Happy New Year, friends! We're back from our much needed break and excited to jump into 2017 with all of you. I'll admit, we hoped to get a lot of work done over the last two weeks, but it's hard with snuggly kitties and a Harry Potter movie marathon calling your name. We did, however, start and finish one project I'm really excited about - a closet makeover!
You've perhaps noticed less outfit posts on the blog the past few months. I've been feeling in a weird place with fashion - not sure if I like my current wardrobe, not sure what style I want to achieve, not feeling good about the way a lot of my clothes are fitting me. I decided to do a huge wardrobe purge and donated over 100 items from my closet. All that remains are items that I like and actually wear, which is a good start.

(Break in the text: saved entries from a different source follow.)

N -10.953 0 6.002
N -5.472 0 5.997
B -1.285 -8.743 6.341
B -2.741 -6.225 6.34
B -6.933 -4.002 6.339
B -4.024 -4.002 6.34
B -1.457 -3.997 6.34
B -10.956 -1.484 6.343
B -5.479 -1.484 6.341
B -12.238 0.743 6.335
B -9.668 0.742 6.341
B -4.196 -7.068 6.981
B -1.285 -7.064 6.983
B -5.479 -4.843 6.981
B -9.5 -2.324 6.984
B -6.933 -2.323 6.983
B -4.027 -2.327 6.986
B -1.464 -2.323 6.994
B -8.213 -0.1 6.984
N -8.217 -1.582 7.326
N -2.741 -1.583 7.337
B -1.853 -8.418 8.012
B -2.74 -6.883 8.014
B -6.365 -3.676 8.014
B -4.593 -3.677 8.012
B -5.479 -2.142 8.015
B -2.735 -5.75 9.269
B -3.61 -4.241 9.27
B -1.862 -4.238 9.275
B -5.475 -1.01 9.272
Mg -2.77 -1.583 9.438
B -1.867 -5.248 10.714
B -2.743 -3.737 10.714
B -6.356 -0.502 10.71
B -2.739 -2.603 11.968

O in place of one N atom (B72Mg8N7O, charge -1), relaxed in HSE06:
88
Lattice="-5.4778 -3.1626 6.6625 0 6.3252 6.6625 -5.4778 3.1626 -6.6625" pbc="T T T"
B -6.359 2.655 -5.316
B -4.596 2.651 -5.325
B -5.481 4.184 -5.326
B -7.338 2.089 -4.057
B -3.623 2.134 -4.054
B -5.441 5.286 -4.056
Mg -5.319 3.257 -2.843
O -5.481 3.162 -0.61
B -5.482 1.634 -0.307
B -6.804 3.925 -0.307
B -4.16 3.924 -0.298
B -9.51 0.836 0.298
B -6.948 0.833 0.321
B -4.017 0.839 0.324
B -1.45 0.84 0.31
B -8.231 3.055 0.321
B -2.733 3.057 0.317
B -6.76 5.591 0.324
B -4.197 5.594 0.317
B -5.476 7.812 0.31
N -8.226 1.577 0.638
N -2.738 1.58 0.651
N -5.479 6.328 0.652
B -4.601 -0.512 1.347
B -1.861 4.231 1.343
B -8.223 5.763 1.347
B -2.745 5.764 1.342
B -6.374 -0.514 1.351
B -5.487 1.024 1.354
B -9.111 4.227 1.351
B -7.336 4.227 1.355
B -3.627 4.233 1.359
B -7.363 -1.082 2.612
B -3.606 -1.077 2.6
B -5.484 2.16 2.607
B -10.097 3.654 2.612
B -6.351 3.66 2.608
B -4.605 3.667 2.617
B -0.887 3.722 2.618
B -8.215 6.905 2.599
B -2.698 6.862 2.617
Mg -8.419 1.464 2.723
Mg -2.676 1.633 2.743
Mg -5.402 6.354 2.743
Mg -5.562 -0.065 3.91
Mg -8.318 4.706 3.91
Mg -2.538 4.862 3.939
B -2.734 -0.58 4.048
B -8.284 -0.544 4.031
B -10.089 2.585 4.029
B -6.364 2.652 4.042
B -0.866 2.656 4.037
B -7.347 7.41 4.046
B -3.611 7.409 4.037
B -4.611 2.659 4.053
B -5.481 4.165 4.054
B -8.232 0.548 5.304
B -2.734 0.55 5.304
B -9.118 2.084 5.303
B -7.351 2.081 5.295
B -3.618 2.087 5.305
B -1.844 2.091 5.3
B -5.48 5.31 5.305
B -6.368 6.844 5.304
B -4.589 6.846 5.3
N -5.487 -0.004 5.999
N -8.226 4.739 5.999
N -2.742 4.743 6.018
B -5.488 -1.489 6.334
B -6.775 0.733 6.336
B -4.202 0.736 6.333
B -8.23 3.255 6.336
B -2.74 3.259 6.338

To take things a step further, I'm also reading The Curated Closet by Anuschka Rees. In short, it's kind of a step-by-step guide to help you find your personal style and build a quality wardrobe with items that will last for years. I'm not very far into the book yet (and there's actually work involved, like documenting what I wear), so I'll share a full review in our monthly reads when I'm done. For now though, I'm enjoying having a smaller closet to sift through and am excited to put together outfits with the pieces I decided to keep.

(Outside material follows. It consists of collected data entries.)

Ru -13.104 -0.985 -5.835
Ru -7.817 -0.991 -5.829
Ru -13.104 2.988 -5.835
Ru -7.817 2.994 -5.829
Ru -15.739 -0.991 -5.265
Ru -10.461 -1.004 -5.265
Ru -5.192 -1.015 -5.263
Ru -15.739 2.995 -5.265
Ru -10.461 3.007 -5.265
Ru -5.192 3.019 -5.263
Ru -10.446 -5.023 -5.249
Ru -10.446 7.026 -5.249
Si -16.875 -2.991 -4.428
Si -11.594 -3.006 -4.416
Si -6.336 -2.998 -4.445
Si -16.85 1.002 -4.394
Si -11.598 1.002 -4.428
Si -6.321 1.002 -4.407
Si -11.594 5.009 -4.416
Ru -14.048 -3 -4.211
Ru -8.773 -2.979 -4.192
Ru -19.31 1.002 -4.183
Ru -14.051 1.002 -4.174
Ru -8.779 1.002 -4.185
Ru -3.483 1.002 -4.22
Ru -14.048 5.003 -4.211
Ru -8.773 4.982 -4.192
Ru -17.556 -1.001 -3.202
Ru -12.292 -0.995 -3.227
Ru -7.024 -1.007 -3.206
Ru -1.771 -1.021 -3.173
Ru -12.292 2.998 -3.227
Ru -7.024 3.01 -3.206
Si -14.748 -1.006 -2.987
Si -9.485 -1.002 -2.974
Si -4.214 -0.992 -2.993
Si -14.748 3.01 -2.987
Si -9.485 3.005 -2.974
Si -4.214 2.995 -2.993
Si -9.344 6.941 -2.949
Ru -15.864 1.002 -2.115
Ru -10.608 1.002 -2.135
Ru -5.333 1.002 -2.141
Ru -10.629 5.026 -2.135
Ru -18.49 1.002 -1.587
Ru -13.235 1.002 -1.562
Ru -7.968 1.002 -1.578
Ru -2.707 1.002 -1.59
Ru -13.256 4.975 -1.593
Ru -7.988 5.036 -1.57
Si -12.096 2.998 -0.734
Si -6.858 3.004 -0.718
Ru -14.918 2.986 -0.495
Ru -9.647 3.007 -0.498
Ru -4.41 3.02 -0.511
Ru -9.682 6.961 -0.428
Ru -11.394 1.002 0.481
Ru -6.141 1.002 0.491
Ru -11.42 4.99 0.491
Si -19.474 1.002 0.604
Ru -16.73 1.002 0.562
Si -3.71 1.002 0.649
Si -14.249 1.002 0.735
Si -8.951 1.002 0.709
Si -14.193 4.979 0.708
Si -8.953 4.972 0.759
Ru -13.075 2.985 1.568
Ru -7.825 2.99 1.574
Ru -10.451 3.007 2.128
Ru -15.68 3.061 2.099
Ru -5.216 3.051 2.101
Ru -10.476 6.982 2.183
Si -11.59 4.993 2.994
Ru -14.037 4.992 3.231
Ru -8.78 4.992 3.235
Si -9.457 7.001 4.435

A periodic cell (Ru129Si64), relaxed in r2SCAN:
193
Lattice="0 0 -14.7835 -10.5343 -8.0128 -7.3918 -10.5343 8.0128 7.3918" pbc="T T T"
Si -11.57 -7.016 -19.159
Ru -12.331 -5.02 -18.038
Ru -7.031 -4.987 -18.047
Si -9.486 -5.018 -17.719
Ru -15.868 -3.057 -16.876
Ru -10.62 -3.031 -16.896
Ru -5.373 -3.032 -16.889
Ru -10.664 -7.013 -16.792
Ru -13.27 -2.933 -16.366
Ru -7.999 -3.046 -16.337
Si -12.064 -4.857 -15.711
Si -6.784 -4.977 -15.523
Si -12.105 -0.974 -15.488
Si -6.838 -1.022 -15.52
Si -1.569 -1.008 -15.489
Si -17.414 -1.008 -15.443
Ru -14.972 -0.951 -15.292
Ru -9.661 -1 -15.288
Ru -4.353 -1.011 -15.332
Ru -9.669 -5.061 -15.207
Ru -16.695 -3.013 -14.265
Ru -11.408 -2.978 -14.29
Ru -6.119 -2.991 -14.297
Ru -12.324 -6.588 -14.212
Si -8.98 -2.996 -14.065
Si -14.297 -2.903 -14.096
Ru -10.412 -7.835 -13.79
Ru -7.758 -4.893 -13.168
Ru -18.371 -0.991 -13.18
Ru -13.109 -0.98 -13.219
Ru -7.83 -1.017 -13.226
Ru -2.571 -1.015 -13.233
Ru -13.068 -4.632 -13.056
Ru -10.422 -5.097 -12.65
Ru -10.463 -0.989 -12.661
Ru -5.198 -1.026 -12.672
Ru -15.748 -0.99 -12.623
Si -16.855 -2.973 -11.774
Si -11.531 -3.01 -11.792
Si -6.338 -3.01 -11.801
Si -16.934 0.97 -11.805
Si -11.583 1.001 -11.821
Si -6.331 0.981 -11.825
Si -11.644 -7.002 -11.695
Ru -8.822 -3.004 -11.559
Ru -19.385 1.027 -11.569
Ru -14.036 1.04 -11.602
Ru -8.792 0.995 -11.583
Ru -3.526 0.991 -11.638
Ru -14.09 -2.918 -11.484
Ru -12.281 -4.985 -10.555
Ru -7.041 -5.022 -10.594
Ru -12.297 -1.007 -10.619
Ru -7.038 -1.014 -10.615
Ru -1.757 -1.017 -10.625
Ru -12.313 2.955 -10.575
Ru -6.997 2.988 -10.606
Ru -17.655 -1.007 -10.515
Si -9.477 -5.041 -10.361
Si -9.489 -0.991 -10.356
Si -4.226 -0.997 -10.389
Si -14.757 3.015 -10.356
Si -9.469 2.995 -10.362
Si -4.239 2.975 -10.351
Si -14.759 -0.925 -10.345
Ru -10.618 5.036 -9.573
Ru -10.6 -7.1 -9.54
Ru -15.879 -3.007 -9.499
Ru -10.611 -3.002 -9.503
Ru -5.339 -3.028 -9.533
Ru -15.877 1.034 -9.541
Ru -10.624 1.002 -9.522
Ru -5.38 0.99 -9.537
Ru -2.836 0.899 -9.062
Ru -7.984 -3.018 -8.964
Ru -13.238 0.97 -8.968
Ru -8.015 1.007 -8.999
Ru -18.455 1.109 -9.047
Ru -13.245 -2.973 -8.936
Ru -13.262 4.938 -8.948
Ru -7.972 4.997 -8.945
Si -1.473 -0.924 -8.173
Si -6.756 3.005 -8.152
Si -12.112 -4.979 -8.1
Si -6.818 -5.002 -8.12
Si -17.317 -1.003 -8.088
Si -12.098 -1.004 -8.115
Si -6.892 -1.012 -8.133
Si -12.106 2.972 -8.104
Ru -9.686 -5.048 -7.914
Ru -14.906 -0.992 -7.881
Ru -9.655 -1.003 -7.873
Ru -4.443 -1.049 -7.911
Ru -9.674 3.018 -7.897
Ru -14.892 2.983 -7.848
Ru -4.297 2.988 -7.814
Ru -9.666 7.003 -7.811
Ru -11.436 -7.009 -6.913
Ru -16.683 -3.022 -6.899
Ru -11.404 -2.998 -6.888
Ru -6.171 -3.006 -6.904
Ru -16.606 1.019 -6.918
Ru -11.419 0.992 -6.902
Ru -6.298 1.001 -6.919
Ru -11.42 4.991 -6.933
Si -18.945 1.127 -6.752
Si -14.23 -2.987 -6.663
Si -8.975 -3.03 -6.687
Si -14.128 0.991 -6.663
Si -8.972 1.009 -6.683
Si -14.222 5.006 -6.652
Si -8.962 4.997 -6.655
Si -4.027 0.9 -6.605
Ru -13.103 -4.994 -5.852
Ru -7.844 -4.999 -5.846
Ru -2.555 -1.061 -5.834
Ru -18.329 -1.034 -5.783
Ru -13.073 -1.017 -5.808
Ru -7.854 -1.028 -5.825
Ru -13.069 3.016 -5.799
Ru -7.829 3.008 -5.844
Ru -10.474 -5.008 -5.264
Ru -15.694 -0.994 -5.293
Ru -10.462 -1 -5.257
Ru -5.211 -0.99 -5.319
Ru -10.447 3.003 -5.269
Ru -5.195 3.003 -5.258
Ru -10.497 7 -5.294
Ru -15.69 3.02 -5.234
Si -16.753 -3.021 -4.41
Si -11.596 -3.003 -4.404
Si -6.351 -2.996 -4.438
Si -16.827 1.011 -4.424
Si -11.575 1.012 -4.41
Si -6.334 0.978 -4.419
Si -11.578 4.989 -4.426
Ru -3.488 1.022 -4.253
Ru -14.062 -3.013 -4.171
Ru -8.804 -3.015 -4.172
Ru -19.284 0.964 -4.212
Ru -14.027 1.002 -4.169
Ru -8.777 0.999 -4.19
Ru -14.021 5.015 -4.155
Ru -8.772 5 -4.19
Ru -17.36 -1.01 -3.164
Ru -12.273 -0.988 -3.198
Ru -7.023 -1.019 -3.208
Ru -12.26 3.01 -3.185
Ru -7.016 2.982 -3.246
Ru -2.014 -1.038 -3.062
Si -9.594 7.032 -3.124
Si -14.723 -1 -2.973
Si -9.482 -0.998 -2.977
Si -4.406 -0.957 -3.045
Si -14.686 3.015 -2.952
Si -9.467 3.003 -2.973
Si -4.197 2.996 -2.987
Si -19.636 -1.032 -2.681
Ru -10.596 1.012 -2.124
Ru -5.348 1.036 -2.133
Ru -15.854 1.053 -2.126
Ru -10.584 5.003 -2.123
Ru -18.498 0.989 -1.573
Ru -7.967 0.999 -1.572
Ru -2.71 1.043 -1.581
Ru -7.929 4.854 -1.59
Ru -13.214 1.044 -1.546
Ru -13.207 5.041 -1.524
Ru -9.274 6.944 -0.785
Si -6.807 2.943 -0.704
Si -12.047 3.114 -0.669
Ru -14.919 3.012 -0.478
Ru -9.63 3.002 -0.467
Ru -4.385 3.023 -0.492
Ru -16.688 1.015 0.494
Ru -11.4 1.039 0.49
Ru -6.115 0.958 0.482
Ru -11.243 5.193 0.556
Si -19.494 1.007 0.72
Si -14.23 1.016 0.722
Si -8.944 0.984 0.713
Si -3.665 0.994 0.676
Si -14.274 5.005 0.727
Si -8.863 4.991 0.742
Ru -7.802 2.974 1.578
Ru -13.072 3.065 1.561
Ru -15.741 2.991 2.12
Ru -10.436 3.014 2.135
Ru -5.178 2.98 2.12
Ru -10.506 6.786 2.881
Si -11.8 4.867 2.958
Ru -14.155 5.024 3.215
Ru -8.646 4.961 3.236

A periodic cell (Ru129Si64), relaxed in r2SCAN:
193
Lattice="0 0 -14.7835 -10.5343 -8.0128 -7.3918 -10.5343 8.0128 7.3918" pbc="T T T"
Si -11.585 -6.979 -19.19
Ru -12.292 -4.998 -17.978
Ru -7.014 -5.022 -17.989
Si -9.466 -4.987 -17.753
Ru -10.594 -6.994 -16.943
Ru -15.843 -3.029 -16.915
Ru -10.623 -3.018 -16.898
Ru -5.368 -3.034 -16.873
Ru -8.003 -2.994 -16.383
Ru -13.234 -3 -16.347
Si -12.101 -5.004 -15.494
Si -6.944 -5.021 -15.501
Si -17.363 -1.022 -15.509
Si -12.121 -0.988 -15.5
Si -6.87 -0.989 -15.514
Si -1.518 -0.989 -15.393
Ru -9.634 -5.014 -15.261
Ru -14.92 -1.002 -15.28
Ru -9.67 -0.998 -15.259
Ru -4.413 -1.036 -15.302
Ru -11.366 -7.02 -14.345
Ru -16.674 -3.019 -14.298
Ru -11.424 -2.989 -14.289
Ru -6.337 -3.011 -14.254
Si -14.215 -2.999 -14.067
Si -8.974 -3 -14.063
Si -4.06 -3.032 -13.771
Ru -7.829 -5.058 -13.183
Ru -13.076 -5.031 -13.202
Ru -2.563 -1.088 -13.239
Ru -18.349 -0.964 -13.223
Ru -13.101 -0.988 -13.214
Ru -7.843 -0.947 -13.216
Ru -10.426 -4.933 -12.672
Ru -15.729 -1.002 -12.662
Ru -5.199 -1.011 -12.663
Ru -10.482 -0.956 -12.636
Si -11.632 -6.857 -12.018
Si -16.858 -3.023 -11.826
Si -11.592 -2.974 -11.795
Si -16.89 0.943 -11.794
Si -6.345 1.01 -11.818
Si -11.649 1.114 -11.759
Si -6.283 -3.009 -11.75
Ru -14.036 -3 -11.594
Ru -8.724 -2.951 -11.598
Ru -19.311 1.023 -11.582
Ru -14.066 1.002 -11.557
Ru -8.777 1.012 -11.568
Ru -3.476 0.964 -11.613
Ru -12.289 -4.978 -10.597
Ru -7.002 -5.014 -10.572
Ru -17.582 -1.042 -10.608
Ru -12.297 -0.961 -10.6
Ru -7.008 -0.986 -10.596
Ru -1.726 -0.997 -10.611
Ru -6.991 3.006 -10.602
Ru -12.454 3.194 -10.534
Si -9.399 -4.903 -10.403
Si -14.752 -1.016 -10.378
Si -9.467 -0.984 -10.368
Si -4.202 -0.993 -10.37
Si -9.422 3.005 -10.363
Si -4.187 2.982 -10.385
Si -14.834 2.991 -10.348
Ru -15.867 -3.017 -9.533
Ru -10.587 -2.981 -9.526
Ru -5.326 -2.992 -9.486
Ru -15.894 0.974 -9.512
Ru -5.319 1.014 -9.545
Ru -10.624 1.064 -9.529
Ru -10.607 4.952 -9.533
Ru -10.629 -6.632 -9.363
Ru -13.233 -2.989 -8.968
Ru -18.519 0.979 -8.97
Ru -13.261 1.014 -8.955
Ru -7.956 0.99 -8.97
Ru -2.688 1.005 -8.962
Ru -7.951 5.022 -9.018
Ru -7.949 -2.99 -8.93
Ru -13.19 4.786 -8.208
Si -12.166 -5.01 -8.099
Si -6.841 -4.974 -8.081
Si -17.365 -1.02 -8.131
Si -12.113 -1 -8.128
Si -6.763 -1.03 -8.112
Si -1.592 -1.004 -8.074
Si -11.897 2.867 -8.132
Si -6.812 3.016 -8.137
Ru -9.674 7.034 -7.952
Ru -14.904 -1.005 -7.889
Ru -9.661 -0.961 -7.909
Ru -4.312 -0.974 -7.876
Ru -15.05 2.961 -7.855
Ru -9.542 3.024 -7.875
Ru -4.358 2.997 -7.871
Ru -9.607 -4.919 -7.791
Ru -6.131 1.026 -6.962
Ru -11.415 -6.985 -6.861
Ru -16.658 -3.015 -6.921
Ru -11.399 -3.008 -6.926
Ru -16.699 0.988 -6.913
Ru -11.384 0.954 -6.882
Ru -6.041 -3.007 -6.822
Ru -11.147 4.974 -6.759
Si -14.208 -2.991 -6.662
Si -8.937 -2.925 -6.651
Si -19.457 0.975 -6.657
Si -14.227 0.994 -6.668
Si -8.939 1.014 -6.663
Si -8.755 5.056 -6.743
Si -3.676 0.994 -6.633
Ru -13.078 3.036 -5.88
Ru -13.086 -5.003 -5.81
Ru -7.818 -5.007 -5.806
Ru -18.317 -1.01 -5.843
Ru -13.073 -0.998 -5.828
Ru -7.82 -0.966 -5.847
Ru -7.789 2.98 -5.804
Ru -2.498 -1.001 -5.707
Ru -5.241 -0.891 -5.354
Ru -15.681 -0.993 -5.305
Ru -10.459 -1.03 -5.275
Ru -10.434 2.937 -5.255
Ru -15.725 2.997 -5.251
Ru -5.164 2.966 -5.252
Ru -10.453 7.056 -5.279
Ru -10.451 -4.974 -5.242
Si -16.94 1.005 -4.458
Si -16.805 -3.012 -4.439
Si -11.598 -3.004 -4.422
Si -6.379 -3.004 -4.395
Si -11.59 0.971 -4.411
Si -6.378 1.035 -4.438
Si -11.594 5.004 -4.404
Ru -14.042 -3.004 -4.179
Ru -8.79 -2.992 -4.188
Ru -14.023 1.017 -4.204
Ru -8.804 0.982 -4.155
Ru -8.809 5.002 -4.247
Ru -19.399 0.987 -4.121
Ru -3.493 0.951 -4.122
Ru -14.031 5.003 -4.117
Ru -17.398 -1 -3.226
Ru -12.277 -1.008 -3.209
Ru -7.09 -0.982 -3.225
Ru -12.277 2.991 -3.24
Ru -7.043 3.021 -3.212
Si -4.752 -0.874 -3.058
Ru -0.838 -0.575 -3.127
Si -14.725 -0.991 -2.989
Si -9.568 -1.01 -2.969
Si -14.734 2.996 -2.962
Si -9.475 3.006 -2.959
Si -4.182 3.017 -2.98
Si -9.497 7.007 -3.022
Ru -2.75 -1.823 -2.705
Ru -15.868 1.007 -2.151
Ru -10.628 1.015 -2.105
Ru -5.405 1.119 -2.083
Ru -10.592 4.997 -2.148
Ru -2.74 0.915 -1.565
Ru -18.502 1.003 -1.565
Ru -13.249 1.003 -1.576
Ru -13.2 5 -1.601
Ru -7.964 4.986 -1.587
Ru -8.007 1.02 -1.541
Si -12.118 2.989 -0.733
Si -6.824 3.002 -0.716
Ru -9.636 7.003 -0.553
Ru -14.924 3 -0.497
Ru -9.675 3.015 -0.461
Ru -4.34 3.008 -0.474
Ru -16.681 0.981 0.447
Ru -11.436 1.01 0.508
Ru -6.121 0.991 0.491
Ru -11.405 4.995 0.46
Si -14.103 5.031 0.569
Si -19.5 0.996 0.706
Si -14.229 1.003 0.72
Si -9.011 1.015 0.742
Si -3.686 0.972 0.724
Si -8.936 5.016 0.696
Ru -13.113 3.003 1.57
Ru -7.824 2.985 1.552
Ru -10.326 6.911 2.023
Ru -15.767 2.853 2.104
Ru -5.178 2.995 2.121
Ru -10.49 3.041 2.17
Ru -14.422 4.944 2.908
Si -11.689 5.089 2.912
Ru -8.719 4.964 3.174
Si -9.136 6.912 4.48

In addition to downsizing my closet, you may have noticed that it also relocated! When we moved into our house, we had always planned to build an open closet system in the guest bedroom. Our plans took a backseat to bigger projects, like the music room and basement renovation, but with time off work and a smaller closet to work with, we tackled it last week and I'm truly in love.
We started by putting an IKEA Billy bookcase in the corner of the room to use as a shoe shelf. We added an extender and about 4-5 extra shelves to fit all of my shoes, and so far it's been great having easy access to all of my shoes in one place. Next to that we had about 6 feet of space to hang the closet. We went to Home Depot and bought three heavy duty shelf brackets with rod supports, a 6' pine board, and a 6' wooden dowel rod. Nick sanded the pine board and dowel, added a coat of polyurethane (already on hand from this project), and then repeated that process two more times.

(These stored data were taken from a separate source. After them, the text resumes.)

Relaxed structures from a DFT study of Mo on Si's site at the Si core of the basal 90° Shockley partial in SiC (P63mc)

They can include metastable forms and reference structures, such as a clean host or a free molecule. Learned potentials proposed many of the starting structures, and made any amorphous part.

The defect in the perfect supercell (C448MoSi447, charge -1, net moment 3 μB), relaxed in r2SCAN:
896
Lattice="18.6574 -20.1532 -1.5388 18.6574 20.1532 1.5388 0 0 12.3107" pbc="T T T"
Si 18.658 -20.128 -1.537
Si 17.77 -17.627 0
C 17.767 -15.73 0
Si 15.992 -15.113 0
Si 21.324 -15.112 0
C 15.991 -13.223 0
C 21.324 -13.222 0
Si 14.215 -12.595 0
Si 19.546 -12.594 0
Si 24.877 -12.595 0
C 14.215 -10.7 0
C 19.546 -10.698 0
C 24.876 -10.699 0
Si 10.661 -10.078 0
Si 15.992 -10.076 0
Si 21.323 -10.076 0
Si 26.653 -10.077 0
C 10.663 -8.19 0
C 15.992 -8.187 0
C 21.323 -8.187 0
C 26.653 -8.189 0
Si 7.108 -7.56 0
Si 12.438 -7.558 0
Si 17.769 -7.557 0
Si 23.1 -7.557 0
Si 28.43 -7.558 0
C 7.115 -5.667 -0.001
C 12.441 -5.663 0
C 17.77 -5.662 0
C 23.099 -5.663 0
C 28.428 -5.664 0
Si 5.332 -5.045 0.004
Si 10.663 -5.04 0
Si 15.993 -5.039 0
Si 21.323 -5.039 0
Si 26.653 -5.04 0
Si 31.985 -5.04 -0.001
C 5.365 -3.154 -0.013
C 10.667 -3.151 -0.001
C 15.994 -3.151 0
C 21.322 -3.151 0
C 26.651 -3.151 0
C 31.978 -3.151 0
Si 3.592 -2.519 -0.006
Si 8.889 -2.521 -0.001
Si 14.216 -2.52 0
Si 19.546 -2.52 0
Si 24.876 -2.52 0
Si 30.205 -2.52 0.001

Once the polyurethane was fully dried and had time some to cure, we attached the brackets to the wall using wall anchors and screws, and then screwed the shelf and rod into the brackets. All in, we spent about $35 - not too bad! I even upgraded my black, plastic hangers to these wooden hangers from Amazon (30 for $23) and I think they make a huge visual impact. I also went back to my old trick of hanging all my clothes up backwards so that as I wear and wash an item, I can hang it up forwards and see what's not being worn. In 6 months or so I'll go through my closet again and get rid of unworn items.